● Exercise aim
According to the Mobility Modeling course description, which sessions must students attend?

Graduate School and Research Center in Digital Sciences

Mobility Modeling

T Technical Teaching


(Course for Post Master and International Master students only).

The module teaches the state-of-the art of the modeling techniques for vehicular mobility. The objectives are first to describe the challenges of close-to-reality modeling of vehicular mobility, illustrate the impact of mobility on communication and networking, as well as the benefit of close-to-reality of vehicular mobility modeling to design efficient ITS applications.

Teaching and Learning Methods : Lectures and Lab sessions (group of 2 students)

Course Policies : 

Attendance to Lab session is mandatory.


  • Jérôme Härri, Vehicular Mobility Modeling for VANET, VANET Vehicular Applications and Inter-Networking Technologies, Hannes Hartenstein (Editor), Kenneth Laberteaux (Editor), ISBN: 978-0-470-74056-9, Chapter 5, pp. 107-156, January 2010.
  • Sandesh Uppoor, Marco Fiore, Jérôme Härri, Synthetic mobility traces for vehicular networking, in Book chapter N.6 in "Vehicular Networks: Models and Algorithms"; Beylot, André-Luc and Labiod, Houda (Eds), Wiley, ISBN: 978848214897, 2013.


  • Basic Calculus Knowledge


Random Mobility Modeling

  • Random Waypoint
  • Steady-State Distribution & Palm Theory

Vehicular Flow Modeling

  • Micro-, Meso-, Macro- Modeling
  • Fundamental Flow Diagrams

Vehicular Traffic Modeling

  • Trip & Path Planning
  • O-D matrices

Advanced Topics:

  • Analysis of Mobility Patterns & Impact on Communications
  • Behavioral Mobility Models
  • Pedestrian, Motorcycles, non-physical models...

Learning outcome:  

  • To be able to analyze the basic properties of random mobility
  • To be able to model vehicular mobility
  • To be able to understand the impact of vehicular mobility modeling on vehicular networking

Nb hours : 21.00,  3 Lab sessions (9 hours)


Grading Policy : Lab reports (50%), Final Exam (50%)

Nb hours: 21.00
Nb hours per week: 3.00

● Collected material

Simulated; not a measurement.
{"formula": "BaBi2O4", "space_group": "C2/m", "property": "self-trapping of a carrier as a small polaron", "of": {"carrier": "electron"}, "method": {"name": "r²SCAN+rVV10 supercell at one k-point, searched from several distortions in PBEsol, with the carrier's self-interaction avoided by taking its energy from an orbital of the distorted, neutral cell and its forces from a run with a twentieth of it", "program": "VASP 6.6.1, with our DFT code for the permittivities", "known_error": "In 34 cases in oxides and halides, of which only three were free holes, it agreed with measurement on whether a carrier traps itself."}, "notes": ["A starting distortion around a single atom was calculated for Bi, and for no other element.", "Only a few of the crystal's bonds and sites were distorted, so a trap elsewhere isn't ruled out.", "The values leave out spin–orbit coupling.", "The remaining notes are on the crystal's structure and ground state.", "Without spin–orbit coupling, a wide gap in r²SCAN+rVV10 of an oxide of Bi is typically within about 10% of the measured edge of absorption.", "With spin–orbit coupling a gap in r²SCAN+rVV10 is usually too narrow, so it needn't be nearer the real one than the gap without."], "caution": "The crystal's structure or ground state is in some doubt; see the notes after the results.", "values": {"trapping_energy_eV": 0.0}, "structure": {"cell": {"a": 19.614, "b": 4.425, "c": 6.076, "beta": 91.65}, "sites": [["Ba", "4i", 0.232, 0, 0.2672], ["Bi", "4i", 0.0993, 0, 0.8142], ["Bi", "4i", 0.4296, 0, 0.736], ["O", "4i", 0.0843, 0, 0.165], ["O", "4i", 0.2022, 0, 0.8403], ["O", "4i", 0.3367, 0, 0.5785], ["O", "4i", 0.4033, 0, 0.0739]], "relaxed_in": "r²SCAN+rVV10", "starting_structure": "a calculated one, made by putting other elements into a structure from the Materials Project or the Crystallography Open Database and relaxing it with the learned potential PET-OMat"}, "ground_state": {"method": "r²SCAN+rVV10", "program": "our DFT code", "energy_above_hull_meV_per_atom": 0, "magnetic_order": "none"}, "notes_on_the_results": {"notes": ["The supercell has 56 atoms, and its images lie 10.7 Å apart. In that cell, at one mean-value k-point, away from Γ, VASP relaxed four starting distortions with PBEsol, in which none bound the electron, and then the likeliest of them with r²SCAN+rVV10. In r²SCAN+rVV10, at that k-point, the undistorted cell's lowest empty orbital is 65% on Bi and 34% on O, counting only what lies within spheres about the atoms, which would miss much of it if it is s-like.", "No self-trapped electron was found. From the likeliest starting structure it spread too far to count as localised in both functionals, even when the forces that it exerts on the atoms were artificially increased. So the trapping energy is given as 0. A large polaron, wider than the cell, isn't ruled out.", "The remaining notes are on the crystal's structure and ground state.", "The crystal's relaxation moved far from the starting structure."]}, "run_times": {"this_property": ["Our DFT code, r²SCAN single point (14 atoms, 36 k-points): 8 s on 4 vCPUs (AMD EPYC 9R45).", "Our DFT code, r²SCAN single point (14 atoms, 144 k-points): 12 s on 16 vCPUs (AMD EPYC).", "Our DFT code, r²SCAN single point with band energies, 3 runs (14 atoms, 36 k-points): from 19 s (bands at 41 k-points) to 29 s (bands at 90 k-points) on 4 vCPUs (Intel Xeon), summing to 73 s.", "Our DFT code, r²SCAN DFPT Γ-point phonons, permittivity and Born charges with their ground state (14 atoms, 36 k-points, further k-points of its own for the field's response): 1.7 min on 4 vCPUs (Intel Xeon 6975P-C)."]}}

● Response for this exercise
Attendance is mandatory for the Lab session.